Unresolved Staff Comments
Item 1B. Unresolved Staff Comments. None.
Cybersecurity
Item 1C. Cybersecurity Risk management and strategy . None. Governance . The Company has cloud-based security, and their computers and servers are fire walled. In addition, the Company does not allow virtual log-in on their computers.
Properties
Item 2. Properties. Our principal executive office is located at 3055 NW Yeon Ave, #236, Portland, OR 97210. This property is provided to our Company by our President/CEO, free of charge.
Legal Proceedings
Item 3. Legal Proceedings. From time to time we may become involved in various legal proceedings that arise in the ordinary course of business, including actions related to our intellectual property. Although the outcomes of these legal proceedings cannot be predicted with certainty, we are currently not aware of any such legal proceedings or claims that we believe, either individually or in the aggregate, will have a material adverse effect on our business, financial condition or results of operations.
Mine Safety Disclosures
Item 4. Mine Safety Disclosures.

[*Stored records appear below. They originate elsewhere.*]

We ran r2SCAN on Pt12ZnSb3 (P4/mmm) and found that its volume is 16.2 Å³/atom. We ran r2SCAN on Pt2Te (C2/m) and found that its volume is 19.3 Å³/atom. We ran r2SCAN+rVV10 on SrEr2Se4 (Pnma) and found that its volume is 26.8 Å³/atom. We ran r2SCAN on Ru2IrGa4 (I4/mmm) and found that its volume is 15.0 Å³/atom. When La6As2Te3S (C2/m) is calculated with r2SCAN+rVV10, the volume is 30.8 Å³/atom. We ran r2SCAN on Ca2Pd5Au4 (Fmmm) and found that its volume is 20.0 Å³/atom. When C20H14Br2O2 (P-1) is calculated with r2SCAN+rVV10, the volume is 10.6 Å³/atom. When PdPt3Zn (P21/m) is calculated with r2SCAN, the volume is 14.9 Å³/atom. When Ba6AgZn5 (Cmmm) is calculated with r2SCAN, the volume is 34.0 Å³/atom. We ran r2SCAN on MgAu6Zn12 (R-3) and found that its volume is 15.9 Å³/atom. When Li2HgO2 (I4/mmm) is calculated with r2SCAN, the volume is 11.6 Å³/atom. We ran r2SCAN on Cs2RaNb2O7 (C2/m) and found that its volume is 17.0 Å³/atom.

Simulation summary

Task: estimate the r2SCAN meta-GGA result for Pb segregated to a substitutional site at the Σ5 (210)[001] STGB in fcc Cu (one Pb atom per 0.14 nm² of boundary, pulled along its normal at 0 K with the lateral lattice held, 30-site bicrystal 3.6 Å across at its narrowest with boundaries 12 Å apart, strain counted from the clean bicrystal's length) (remark: not fully relaxed).
Answer: largest void radius at 21% strain (measured to the nearest nucleus) 2.6 Å and largest lateral slip between neighbouring atoms (at 21% strain) 2.7 Å

Task: estimate the r2SCAN meta-GGA result for Cd segregated to a substitutional site at the Σ5 (210)[001] STGB in fcc Al (one Cd atom per 0.18 nm² of boundary, pulled along its normal at 0 K with the lateral lattice held, 32-site bicrystal 4.0 Å across at its narrowest with boundaries 15 Å apart, strain counted from the clean bicrystal's length) (remark: not fully relaxed).
Answer: largest void radius at 15% strain (measured to the nearest nucleus) 2.8 Å and largest lateral slip between neighbouring atoms (at 15% strain) 2.2 Å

Not applicable. 6 Table of Contents PART II
Market for Registrant's Common Equity, Related Stockholder Matters and Issuer Purchases of Equity Securities
Item 5. Market for Registrant's Common Equity, Related Stockholder Matters and Issuer Purchases of Equity Securities. Our Common Stock is quoted via OTC Markets, Inc. "Pink Limited Information." Securities Transfer Corporation at 2901 N Dallas Parkway, Suite 380, Plano, Texas 75093, is the registrar and transfer agent for our Common shares. As of the date of this report there were 9 holders of record of our Common Stock. Dividend Policy We have never declared or paid dividends on our capital stock. We currently intend to retain all available funds and any future earnings to fund the development and growth of our business. We do not anticipate paying any dividends on our capital stock in the foreseeable future. Investors should not purchase our securities with the expectation of receiving cash dividends. Any future determination related to our dividend policy will be made at the discretion of our Board of Directors (the "Board"), subject to limitations imposed by Delaware law regarding the ability of corporations to pay dividends, and will depend upon, among other factors, our results of operations, financial condition, capital requirements, contractual restrictions, business prospects and other factors our Board of Directors may deem relevant. Equity Compensation Plan Information We do not have any equity compensation plans. Recent Sales of Unregistered Securities; Use of Proceeds from Registered Securities None Purchase of Equity Securities by the Issuer and Affiliated Purchasers We did not purchase any of our shares of Common Stock or other securities during the fourth quarter of our fiscal year ended August 31, 2025.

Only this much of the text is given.